US-backed Syrian fighters liberate Yazidi woman who was raped and forced to marry extremists
ABC News
U.S.-backed Kurdish fighters in Syria have liberated a Yazidi woman who had been held by the Islamic State group for a decade where she was raped and forced to marry extremists
BEIRUT -- U.S.-backed Kurdish fighters in Syria have liberated a Yazidi woman who had been held for a decade by the Islamic State group, where she was raped and forced to marry extremists, the Syrian Democratic Forces said Monday.
The 24-year-old woman along with her son and daughter were rescued during an ongoing security operation by Kurdish fighters in Syria’s northeastern sprawling al-Hol camp that houses tens of thousands of people, mostly wives and children of Islamic State fighters as well as supporters of the militant group, the SDF said.
The SDF launched Operation Humanity and Security 3 at al-Hol on Friday and since then three dozen people have been detained on suspicion of links to the extremist group that once ruled large parts of Syria and Iraq.
The SDF said the Women’s Protection Units, or YPJ, liberated the Yazidi woman on Sunday saying that she is originally from Hardan village in Iraq’s Yazidi heartland of Sinjar.
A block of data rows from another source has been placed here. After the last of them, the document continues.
Crystal & Functional & Remark & Result \\
\hline
β-AlIn0.25Ga0.75O3/β-AlGaO3 on β-Al0.75Ga1.25O3(010) & an ML model of a dielectric-dependent hybrid with spin–orbit coupling & this method failed a lab check & barrier height for holes going from β-AlIn0.25Ga0.75O3 to β-AlGaO3 -0.06 eV \\
SrZr0.5Hf0.5O3/SrSnO3 interface on BaHf0.75Ti0.25O3(001) & an ML model of a dielectric-dependent hybrid with spin–orbit coupling & this method failed a lab check & barrier height for holes going from SrZr0.5Hf0.5O3 to SrSnO3 0.07 eV \\
β-Al0.5In0.25Ga1.25O3/β-AlIn0.25Ga0.75O3 interface on β-Al0.5Ga1.5O3(−201) & an ML model of a dielectric-dependent hybrid with spin–orbit coupling & this method failed a lab check & barrier height for holes going from β-Al0.5In0.25Ga1.25O3 to β-AlIn0.25Ga0.75O3 0.21 eV \\
LaLuO3/BaSn0.25Ti0.75O3 interface on BaSn0.25Ti0.75O3(001) & an ML model of a dielectric-dependent hybrid with spin–orbit coupling & this method failed a lab check & barrier height for holes going from LaLuO3 to BaSn0.25Ti0.75O3 0.41 eV \\
β-Ga2O3/β-Al1.5Ga0.5O3 on β-Ga2O3(001) & an ML model of a dielectric-dependent hybrid with spin–orbit coupling & this method failed a lab check & barrier height for holes going from β-Ga2O3 to β-Al1.5Ga0.5O3 0.28 eV \\
AgNbO3/KNbO3 on KTaO3(001) & an ML model of a dielectric-dependent hybrid with spin–orbit coupling & this method failed a lab check & barrier height for holes going from AgNbO3 to KNbO3 0.65 eV \\
KTa0.5Nb0.5O3/Ba0.5Sr0.5TiO3 interface on NdGaO3(001) & an ML model of a dielectric-dependent hybrid with spin–orbit coupling & this method failed a lab check & barrier height for holes going from KTa0.5Nb0.5O3 to Ba0.5Sr0.5TiO3 -0.46 eV \\
SrHf0.75Ti0.25O3/PbZr0.75Sn0.25O3 interface on PbZrO3(001) & an ML model of a dielectric-dependent hybrid with spin–orbit coupling & this method failed a lab check & barrier height for holes going from SrHf0.75Ti0.25O3 to PbZr0.75Sn0.25O3 -0.89 eV \\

## Rh3Ga18In3Al4La12 (Pmmn)
ML-r²SCAN results
ε_2 at 5 eV excluding the intraband (Drude) term: 8.5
Surrogate-model predictions (not calculations):

We ran ML-HSE06 hybrid DFT on triclinic Cd2S7V2 in #2 and found that its predicted E_gap is 1.41 eV.

We ran ML-r2SCAN meta-GGA on monoclinic GeO3Ru in #8 and found that its formation enthalpy is -1.24 eV/atom.

When PdGeO3 in Pnma is calculated with ML-r2SCAN meta-GGA, the formation enthalpy is -1.17 eV/atom.

When melt-quenched amorphous S73Ge23Si4 is calculated with ML-r2SCAN+D3 (remark: a learned potential made the glass), the energy of formation is -0.25 eV/atom.

When Ni(111) on Ta3N5(110) (pseudobrookite structure) is calculated with ML-r2SCAN+rVV10 (remark: this method failed a lab check), the interface separation energy is 2.16 J/m^2.

We ran ML-r2SCAN with HSE06 band edges on C on P's site in Sr3(BO3)P in P63/mmc (remark: further charges may be stable) and found that its ε(+1/0) − E_v is 1.00 eV.

We ran ML-r2SCAN meta-GGA on the (10-10) surface of Ir3SnGa2 in P-3m1 and found that its E_surf is 1.02 J/m^2.

When hexagonal LiRhSn in #194 is calculated with ML-r2SCAN meta-GGA, the predicted E_gap is 0.00 eV.

When the Rh–Sr antisite pair in hexagonal Pt4Rh4Sr in #194 (charge: 0) is calculated with ML-r2SCAN meta-GGA, the antisite pair formation energy (nearby sites) is 3.30 eV.

We ran ML-RPBE on the (10-11) surface of SrNiSn4Rh in P-6m2 and found that its CO adsorption energy (RPBE) is -1.25 eV.

We ran ML-r2SCAN meta-GGA on (Pm,Pb)O_x-inserted amorphous SiO2/HfO2 (inserted cations: 75% Pm, 25% Pb) (remark: a learned potential made the glass; this method failed a lab check; the HfO2 is largely crystalline) and found that its threshold voltage shift is -0.669 V.

We ran ML-r2SCAN+rVV10 on Ibam Ti6Ge5(110) on Cm AlGa3N4(010) [wurtzite (11-20)] (remark: this method failed a lab check) and found that its work of separation per unit area is 2.22 J/m^2.

We ran ML-r2SCAN+rVV10 with HSE06 band edges on a Nb (110) coating on X2 oxyorthosilicate-structured Y2SiO5 (001) and found that its n-type Schottky barrier height is 2.40 eV.

We ran ML-r2SCAN+rVV10 with HSE06 band edges on a lithium-site vacancy (V_Li) in tetragonal AsCsLi2 in #141 (in the growth environment that most promotes this defect) (remark: further charges may be stable) and found that its defect formation energy E^f for a mid-gap Fermi level is 0.70 eV.

We ran ML-HSE06 hybrid DFT on tantalum incorporated on the titanium sublattice (Ta_Ti) in cubic O8Ti3Zn2 in #212 (remark: further charges may be stable) and found that its ε(+1/0) − E_v is 4.13 eV.

When P-3m1 TiS2(0001) on F-43m ZnTe(110) is calculated with ML-r2SCAN+rVV10 with HSE06 band edges, the barrier height for holes going from TiS2 to ZnTe is -0.29 eV.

* film of crystalline Zr3Mg on a-ZrO2: ML-r²SCAN (remark: a learned potential made the glass; this method failed a lab check) WF_eff 3.55 eV
* film of crystalline NiW on a-Al2O3: ML-r²SCAN (remark: a learned potential made the glass; this method failed a lab check) WF_eff 4.38 eV
* film of Sc3Hf on a-HfO2: ML-r²SCAN (remark: a learned potential made the glass; this method failed a lab check) WF_eff 3.37 eV
* film of crystalline Os3Nb on a-ZrO2: ML-r²SCAN (remark: a learned potential made the glass; this method failed a lab check) WF_eff 4.33 eV
* film of ZrW on a-HfO2: ML-r²SCAN (remark: a learned potential made the glass; this method failed a lab check) WF_eff 3.53 eV
* film of crystalline HfNbN2 on a-HfO2, with 4.5 interfacial O atoms per nm²: ML-r²SCAN (remark: a learned potential made the glass; this method failed a lab check) WF_eff 4.42 eV
* film of crystalline WYC2 on a-Al2O3, with 4.5 interfacial O atoms per nm²: ML-r²SCAN (remark: a learned potential made the glass; this method failed a lab check) WF_eff 3.73 eV
* film of InNi on a-Al2O3, with 2 interfacial O atoms per nm²: ML-r²SCAN (remark: a learned potential made the glass; this method failed a lab check) WF_eff 4.59 eV
* Al3W on amorphous HfO2: ML-r²SCAN (remark: a learned potential made the glass; this method failed a lab check) WF_eff 3.53 eV
* film of Sr3Au on a-ZrO2: ML-r²SCAN (remark: a learned potential made the glass; this method failed a lab check) WF_eff 3.54 eV
* crystalline Hf3ScN4 on amorphous Al2O3 with 2 O/nm² between them: ML-r²SCAN (remark: a learned potential made the glass; this method failed a lab check) WF_eff 3.62 eV
* film of IrTc on a-Al2O3, with 7 interfacial O atoms per nm²: ML-r²SCAN (remark: a learned potential made the glass; this method failed a lab check) WF_eff 6.00 eV
* crystalline Hf3TaN4 on amorphous HfSiO4: ML-r²SCAN (remark: a learned potential made the glass; this method failed a lab check) WF_eff 4.91 eV
* film of V3Ru on a-HfO2: ML-r²SCAN (remark: a learned potential made the glass; this method failed a lab check) WF_eff 3.87 eV
* film of Ru3Ta on a-SiO2: ML-r²SCAN (remark: a learned potential made the glass; this method failed a lab check) WF_eff 4.23 eV
* film of Cd3Fe on a-HfO2: ML-r²SCAN (remark: a learned potential made the glass; this method failed a lab check) WF_eff 3.81 eV
* film of CaTa on a-ZrO2, with 2 interfacial O atoms per nm²: ML-r²SCAN (remark: a learned potential made the glass; this method failed a lab check) WF_eff 3.51 eV
* Ba3Si on amorphous HfO2: ML-r²SCAN (remark: a learned potential made the glass; this method failed a lab check) WF_eff 3.22 eV
* film of crystalline FeN on a-Al2O3: ML-r²SCAN (remark: a learned potential made the glass; this method failed a lab check) WF_eff 4.28 eV
* film of crystalline TiAlN2 on a-Al2O3, with 2 interfacial O atoms per nm²: ML-r²SCAN (remark: a learned potential made the glass; this method failed a lab check) WF_eff 3.83 eV
* film of Cr3Ta on a-Al2O3: ML-r²SCAN (remark: a learned potential made the glass; this method failed a lab check) WF_eff 3.98 eV
* film of Lu3Hf on a-ZrO2: ML-r²SCAN (remark: a learned potential made the glass; this method failed a lab check) WF_eff 3.59 eV
* film of Mg3Ru on a-HfSiO4: ML-r²SCAN (remark: a learned potential made the glass; this method failed a lab check) WF_eff 3.68 eV
* film of crystalline W3TaC4 on a-ZrO2: ML-r²SCAN (remark: a learned potential made the glass; this method failed a lab check) WF_eff 4.04 eV
* film of crystalline Zr3BaC4 on a-HfO2: ML-r²SCAN (remark: a learned potential made the glass; this method failed a lab check) WF_eff 3.40 eV
* film of crystalline Ir3V on a-ZrO2: ML-r²SCAN (remark: a learned potential made the glass; this method failed a lab check) WF_eff 4.61 eV
* film of AuPd on a-Al2O3, with 7 interfacial O atoms per nm²: ML-r²SCAN (remark: a learned potential made the glass; this method failed a lab check) WF_eff 6.49 eV
* ReSc on amorphous Al2O3: ML-r²SCAN (remark: a learned potential made the glass; this method failed a lab check) WF_eff 3.42 eV
* film of largely disordered AgOs on a-ZrO2, with 4.5 interfacial O atoms per nm²: ML-r²SCAN (remark: a learned potential made the glass; this method failed a lab check) WF_eff 4.94 eV
* crystalline W3MoC4 on amorphous HfSiO4 with 2 O/nm² between them: ML-r²SCAN (remark: a learned potential made the glass; this method failed a lab check) WF_eff 5.14 eV
* film of crystalline V3Hf on a-HfO2, with 2 interfacial O atoms per nm²: ML-r²SCAN (remark: a learned potential made the glass; this method failed a lab check) WF_eff 3.59 eV
* Cu3Hf on amorphous HfO2: ML-r²SCAN (remark: a learned potential made the glass; this method failed a lab check) WF_eff 3.75 eV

Estimates, from a fitted model

Columns: ML-estimated lattice constant a [nm]; ML-estimated volume per atom [Å³]; ML-estimated thermal conductivity k [W/(m K)]
V3SnO6 (P63/mcm), 0.713 11.17 3.3
Cs2NaIrMg6N6 (Fm-3m), 0.740 15.68 2.7
tetragonal Ni₄SrNaP₄ (P4/mmm, #123), 0.4054 15.40 21
cubic Ti₅Na₄Te₁₂ (Fd3̄m, #227), 0.976 28.1 0.65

Approximate values from a learned model for materials that may not exist.

When rhombohedral Si2Te3 (R-3m, #166) is calculated with ML-r²SCAN+rVV10, the modulus of elasticity in shear is 13.6 GPa.
We ran ML-r²SCAN on trigonal Nb5Zn2Sn9O3F45 (P3m1, #156) and found that its modulus of elasticity in shear is 12.7 GPa.
We ran ML-r²SCAN on SrY2Zn3 (P4/mmm) and found that its average linear thermal expansion coefficient at 300 K is 15.4 10⁻⁶/K.
When GaSb/In0.375Al0.625Sb on Si0.90625Sn0.09375(110) is calculated with ML-HSE06 with spin–orbit coupling (remark: this method failed a lab check), the valence band step from In0.375Al0.625Sb to GaSb is 0.16 eV.
We ran ML-r²SCAN+U+rVV10 on trigonal CdMnCl6 (P-31m, #162) and found that its m_e* is 6.0 m_0.
When K2Sr(CO3)2 (R-3m) is calculated with ML-r²SCAN, the effective mass of holes is 2.60 m_0.
When a-Sc2O3-MgO-SiO2-Ta2O5 (molar ratio 24.5:38.1:25.9:11.6) is calculated with an ML model of a learned potential, the specific mass is 4.34 g/cc.
When tetragonal CrZrSbO6 (P4_2nm, #102) is calculated with ML-HSE06, on the structure from r²SCAN+U, the electronic dielectric constant is 4.37.
When orthorhombic Ba7Sc7Ag9SeS21 (P2_12_12_1, #19) is calculated with ML-HSE, the electronic dielectric constant is 6.05.
We ran ML-DD-RSH-CAM on an In monovacancy (VIn) in orthorhombic InAlSe3 (Cmc2_1, #36) (remark: further charges may be stable) and found that its ε(+1/0) − E_v is 0.80 eV.
When a-S73Sb14As13 is calculated with ML-r²SCAN+D3 (remark: a learned potential made the glass), the formation energy E_f is -0.04 eV per atom.
We ran ML-r²SCAN on orthorhombic Mg3Sb3Ni2 (Immm, #71) and found that its predicted electronic band gap is 0.00 eV.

{"compound": "PtTaHfO6", "space_group": "P-31c", "method": "ML-r²SCAN+U", "F_vib(600 K) [meV atom⁻¹]": -55}
{"compound": "Ga7S10", "space_group": "R32", "method": "ML-r²SCAN+rVV10", "F_vib(600 K) [meV atom⁻¹]": -117}
{"compound": "Hf5Mo9Au6S2", "space_group": "P-6c2", "method": "ML-r²SCAN+rVV10", "F_vib(600 K) [meV atom⁻¹]": -167}
{"compound": "RhTmCa2O6", "space_group": "P21212", "method": "ML-r²SCAN", "F_vib(600 K) [meV atom⁻¹]": -61}
{"compound": "ZnSO4·H2O", "space_group": "C2/c", "method": "ML-r²SCAN", "F_vib(600 K) [meV atom⁻¹]": 51}
{"compound": "Mg3Na2K2H10", "space_group": "Cmmm", "method": "ML-r²SCAN", "F_vib(600 K) [meV atom⁻¹]": 19}
{"compound": "NdInAl2O6", "space_group": "P21/c", "method": "ML-r²SCAN+U", "F_vib(600 K) [meV atom⁻¹]": -28}
{"compound": "InBiHo2O7", "space_group": "Imma", "method": "ML-r²SCAN", "F_vib(600 K) [meV atom⁻¹]": -73}
{"compound": "InBa4Si", "space_group": "C2/c", "method": "ML-r²SCAN", "F_vib(600 K) [meV atom⁻¹]": -278}
{"compound": "CdAg2GeTe3Se", "space_group": "Cm", "method": "ML-r²SCAN+rVV10", "F_vib(600 K) [meV atom⁻¹]": -241}
{"compound": "CdRb4Cl6", "space_group": "R-3c", "method": "ML-r²SCAN+rVV10", "F_vib(600 K) [meV atom⁻¹]": -221}
{"compound": "SrTiB2O6", "space_group": "R-3", "method": "ML-r²SCAN", "F_vib(600 K) [meV atom⁻¹]": 2}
Estimates, from a fitted model

TaAu₂ is known to have a room-temperature ML-estimated volume per atom of 17.0 Å³ per atom.
Ag₃CN₃TeO₆ is known to have a room-temperature ML-estimated volume per atom of 14.0 Å³ per atom.
RhB4Fe3 is known to have a room-temperature ML-estimated volume per atom of 8.6 Å³ per atom.
BaTl₂F₈ is known to have a room-temperature ML-estimated volume per atom of 15.4 Å³ per atom.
# A fitted model's guesses for known or invented materials

ML-r²SCAN run on Mg18Mn3Ag3Sn4 in Cmmm finished: Young's modulus = 74 GPa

ML-HSE06 + spin-orbit coupling predicts that the Hg$_{0.4375}$Mg$_{0.5625}$S/In$_{0.4375}$Ga$_{0.5625}$P interface, coherently strained to (110)-oriented Ge (remark: this method failed a lab check) has a valence-band edge of Hg$_{0.4375}$Mg$_{0.5625}$S above that of In$_{0.4375}$Ga$_{0.5625}$P of -0.92 eV. ML-HSE06 + spin-orbit coupling gives the In$_{0.125}$Al$_{0.5625}$Ga$_{0.3125}$P/In$_{0.0625}$Al$_{0.9375}$As$_{0.5625}$Sb$_{0.4375}$ interface, coherently strained to (110)-oriented InP (remark: this method failed a lab check) a valence-band edge of In$_{0.125}$Al$_{0.5625}$Ga$_{0.3125}$P above that of In$_{0.0625}$Al$_{0.9375}$As$_{0.5625}$Sb$_{0.4375}$ of -0.43 eV. ML-HSE06 + spin-orbit coupling gives the AlAs$_{0.875}$P$_{0.125}$/Al$_{0.4375}$Ga$_{0.5625}$As$_{0.9375}$Sb$_{0.0625}$ interface, coherently strained to (001)-oriented GaAs (remark: this method failed a lab check) a valence-band edge of AlAs$_{0.875}$P$_{0.125}$ above that of Al$_{0.4375}$Ga$_{0.5625}$As$_{0.9375}$Sb$_{0.0625}$ of -0.53 eV. ML-HSE06 + spin-orbit coupling predicts that the In$_{0.25}$Ga$_{0.75}$As$_{0.75}$Sb$_{0.25}$/AlAs$_{0.75}$Sb$_{0.25}$ interface, coherently strained to (110)-oriented GaAs (remark: this method failed a lab check) has a valence-band edge of In$_{0.25}$Ga$_{0.75}$As$_{0.75}$Sb$_{0.25}$ above that of AlAs$_{0.75}$Sb$_{0.25}$ of 0.58 eV. ML-HSE06 + spin-orbit coupling gives the Al$_{0.5625}$Ga$_{0.4375}$As/In$_{0.1875}$Al$_{0.6875}$Ga$_{0.125}$As$_{0.375}$Sb$_{0.625}$ interface, coherently strained to (001)-oriented InP (remark: this method failed a lab check) a valence-band edge of Al$_{0.5625}$Ga$_{0.4375}$As above that of In$_{0.1875}$Al$_{0.6875}$Ga$_{0.125}$As$_{0.375}$Sb$_{0.625}$ of -0.46 eV. ML-HSE06 + spin-orbit coupling predicts that In0.8125Ga0.1875As/Al0.5Ga0.5As0.375Sb0.625 on InP(001) (remark: this method failed a lab check) has a valence-band edge of In$_{0.8125}$Ga$_{0.1875}$As above that of Al$_{0.5}$Ga$_{0.5}$As$_{0.375}$Sb$_{0.625}$ of -0.23 eV. ML-HSE06 + spin-orbit coupling predicts that the Hg$_{0.6875}$Zn$_{0.3125}$Se$_{0.0625}$Te$_{0.9375}$/CdTe interface, coherently strained to (001)-oriented CdTe (remark: this method failed a lab check) has a valence-band edge of Hg$_{0.6875}$Zn$_{0.3125}$Se$_{0.0625}$Te$_{0.9375}$ above that of CdTe of 0.38 eV. ML-HSE06 + spin-orbit coupling gives the In$_{0.6875}$Al$_{0.3125}$P/GaAs$_{0.75}$Sb$_{0.25}$ interface, coherently strained to (110)-oriented GaP (remark: this method failed a lab check) a valence-band edge of In$_{0.6875}$Al$_{0.3125}$P above that of GaAs$_{0.75}$Sb$_{0.25}$ of -0.94 eV.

crystal & space group & theory & bulk modulus K [GPa] \\
\hline
Ag2Ge6Sb3Te5Se6 & #166 & ML-r2SCAN+rVV10 & 46.4 \\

Within ML-r²SCAN, CsYGe3Te2S5 (C2/c) is found to have an effective mass of holes of 1.83 m0. Within ML-r2SCAN+U, SrV2MoO8 (C2/m) is found to have an effective mass of holes of 4.8 m0. C14H11CsO4 (P-1) was studied in ML-r2SCAN+rVV10, where its effective mass of holes equals 12.2 m0. Ra2RhNbO6 (Fm-3m) was studied in ML-r²SCAN, where its effective mass of holes equals 2.90 m0. double perovskite YNMO was studied in ML-r²SCAN, where its effective mass of holes equals 1.75 m0. Within ML-r²SCAN, MgTcF6 (R-3) is found to have an effective mass of holes of 14.3 m0. Cu3Sn(AsO4)4 (Pm) was studied in ML-r²SCAN, where its effective mass of holes equals 3.4 m0. Mo2As6WO21 (C2/c) was studied in ML-r2SCAN+U, where its effective mass of holes equals 12.6 m0. Within ML-r2SCAN+rVV10, RbTl4Br2Cl3 (Immm) is found to have an effective mass of holes of 0.69 m0. ZnInAlF6 (Imma) was studied in ML-r²SCAN, where its effective mass of holes equals 6.2 m0. Within ML-r²SCAN, CaZrAs2O8 (I-4m2) is found to have an effective mass of holes of 3.09 m0. Within ML-r2SCAN+rVV10, PuSBr (Pmmn) is found to have an effective mass of holes of 6.0 m0. CuH28C28N8O5 (P-1) was studied in ML-r2SCAN+rVV10, where its effective mass of holes equals 19.7 m0. YMnInSe3 (Cm) was studied in ML-r2SCAN+rVV10, where its effective mass of holes equals 0.91 m0. Within ML-r²SCAN, BaMoS5 (P21/c) is found to have an effective mass of holes of 3.15 m0. Within ML-r2SCAN+U, Cr3Fe4Ni6As6O31 (P2_1/m) is found to have an effective mass of holes of 15.2 m0.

* Th2P2Te (space group I4/mmm): ML-r2SCAN meta-GGA energy of zero-point lattice vibrations 30.2 meV/atom
* cesium silver chloride (Cs2AgCl3) (space group Pnma): ML-r2SCAN+rVV10 energy of zero-point lattice vibrations 18.1 meV/atom
* NH4Mn(NH3)O(PO4) (space group P2_1): ML-r2SCAN+U+rVV10 energy of zero-point lattice vibrations 197 meV/atom
* barium scandium yttrium sulfide (BaScYS4) (space group P2/c): ML-r2SCAN meta-GGA energy of zero-point lattice vibrations 35.3 meV/atom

| compound | space group | case | theory | remark | (0/-) level relative to the valence band maximum [eV] |
|---|---|---|---|---|---|
| Be1 Cu1 Ga1 Se3 | Cm | F_Se defect | ML-r²SCAN with HSE06 band edges | further charges may be stable | 0.73 |
| germanium disulfide | P42/nmc | Fe_Ge defect | ML-r²SCAN+rVV10 with HSE06 band edges | further charges may be stable | 0.97 |
| La4Fe2O9 | P21/c | interstitial La | ML-DD-RSH-CAM | further charges may be stable | 5.21 |
| NaMg2IO6 | Pnnm | Na vacancy | ML-r²SCAN with HSE06 band edges | further charges may be stable | 1.52 |
| MgZnSe2 | R3m | Li on Mg's site | ML-r²SCAN+rVV10 with HSE06 band edges | further charges may be stable | 0.58 |
| Ga1 O5 Sr1 Ta1 | C2/c | N_O defect | ML-DD-RSH-CAM | further charges may be stable | 3.19 |
| B1 Ga1 Se6 Zn3 | R3 | V_Zn defect | ML-r²SCAN with HSE06 band edges | further charges may be stable | 0.86 |
| Cu1 O1 Se1 Y1 | P4/nmm | H_i defect | ML-r²SCAN with HSE06 band edges | further charges may be stable | 1.17 |
| Ag2 F6 Hf1 | P-62m | S_F defect | ML-r²SCAN with HSE06 band edges | further charges may be stable | 2.52 |
| Mo7 S16 Tc1 | Amm2 | H_i defect | ML-HSE | further charges may be stable | 1.10 |
| Al1 Rb1 Te2 | C2/c | V_Al defect | ML-r²SCAN+rVV10 with HSE06 band edges | further charges may be stable | 0.97 |
| scandium orthoborate | No. 167 | Cu incorporated on the B sublattice | ML-r²SCAN with HSE06 band edges | further charges may be stable | 2.97 |
| Y2O3 | Ia-3 | C on O's site | ML-r²SCAN | further charges may be stable | 3.31 |
| Ba3 Ir2 K1 Nb1 O12 | R3m | O_i defect | ML-r²SCAN with HSE06 band edges | further charges may be stable | 1.43 |
| walstromite (BaCa2Si3O9) | - | N_O defect | ML-r²SCAN with HSE06 band edges | further charges may be stable | 2.17 |
| Cd1 Ga1 Sb1 Se1 | R3m | Mg_Ga defect | ML-r²SCAN+rVV10 with HSE06 band edges | further charges may be stable | 0.01 |
| Pb2(BO3)Br | P321 | Cl on O's site | ML-HSE | further charges may be stable | 3.49 |
| BaZn(CO3)F2 | P63/m | Al on Zn's site | ML-HSE | further charges may be stable | 6.44 |
| Cu2 Ge1 Mg1 Te4 | I-42m | V_Mg defect | ML-r²SCAN+rVV10 with HSE06 band edges | further charges may be stable | 0.05 |
| Ba1 Cu2 Se2 | Pnma | V_Cu defect | ML-HSE | further charges may be stable | 0.01 |
| Al4 Ba1 O7 | Pnma | N_O defect | ML-HSE | further charges may be stable | 2.40 |
| Ca1 O3 Sr2 | P-3m1 | Li_Ca defect | ML-r²SCAN with HSE06 band edges | further charges may be stable | 1.01 |
| Ba2 Pa1 Sb3 | C2/m | Ti_Sb defect | ML-r²SCAN+rVV10 with HSE06 band edges | further charges may be stable | 0.59 |
| Bi1 O4 Te1 | C2 | Cl_O defect | ML-HSE | further charges may be stable | 2.63 |
| Si | Fd-3m | interstitial Si | ML-r²SCAN with HSE06 band edges | further charges may be stable | 1.10 |
| IrSbSe | P213 | In on Se's site | ML-r²SCAN with HSE06 band edges | further charges may be stable | 0.15 |
| Ti3Sn5S12 | Pm | Sn on S's site | ML-r²SCAN+rVV10 with HSE06 band edges | further charges may be stable | 0.49 |
| Bi2Te2Se | R-3m | Ni on Bi's site | ML-r²SCAN+rVV10 with HSE06 band edges | further charges may be stable | 0.20 |
| ordered Hg0.25Cd0.75Se | Pmn21 | Li_Hg defect | ML-HSE | further charges may be stable | 0.03 |
| ordered Zn0.125Cd0.875Te | F-43m | Cd_Te defect | ML-r²SCAN+rVV10 with HSE06 band edges | further charges may be stable | 1.54 |
| YOF | P4/nmm | Hf on Y's site | ML-DD-RSH-CAM | further charges may be stable | 7.12 |
| Mg1 Na1 P1 | P4/nmm | V_P defect | ML-DD-RSH-CAM | further charges may be stable | 2.54 |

Machine-learning estimates for known or invented materials (not simulated directly):

ML-DFT (r2SCAN) run on Ta3Ba on amorphous Al2O3 (remark: a learned potential made the glass) finished: work of separation W_sep without relaxation = 1.88 J/m^2
ML-DFT (r2SCAN) run on a-Al₂O₃ with a crystalline Ru₃Ti overlayer, with 4.5 interfacial O atoms per nm² (remark: a learned potential made the glass) finished: work of separation W_sep without relaxation = 2.49 J/m^2
ML-DFT (r2SCAN) run on PdTl on amorphous HfO2 (remark: a learned potential made the glass) finished: work of separation W_sep without relaxation = 0.30 J/m^2
ML-DFT (r2SCAN) run on Os3Au on amorphous ZrO2 with 2 O/nm² between them (remark: a learned potential made the glass) finished: work of separation W_sep without relaxation = 2.01 J/m^2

The statement said the woman was abducted by IS fighters during the 2014 massacres committed by the extremists during which they killed thousands of men and took many women and teenage girls who were held as sex slaves.
The woman said in a video released by the YPJ that she was staying with a family before being taken to the camp and was told not to reveal her identity or say that she is Yazidi. The woman said she used a fake name during her stay at al-Hol until she was liberated.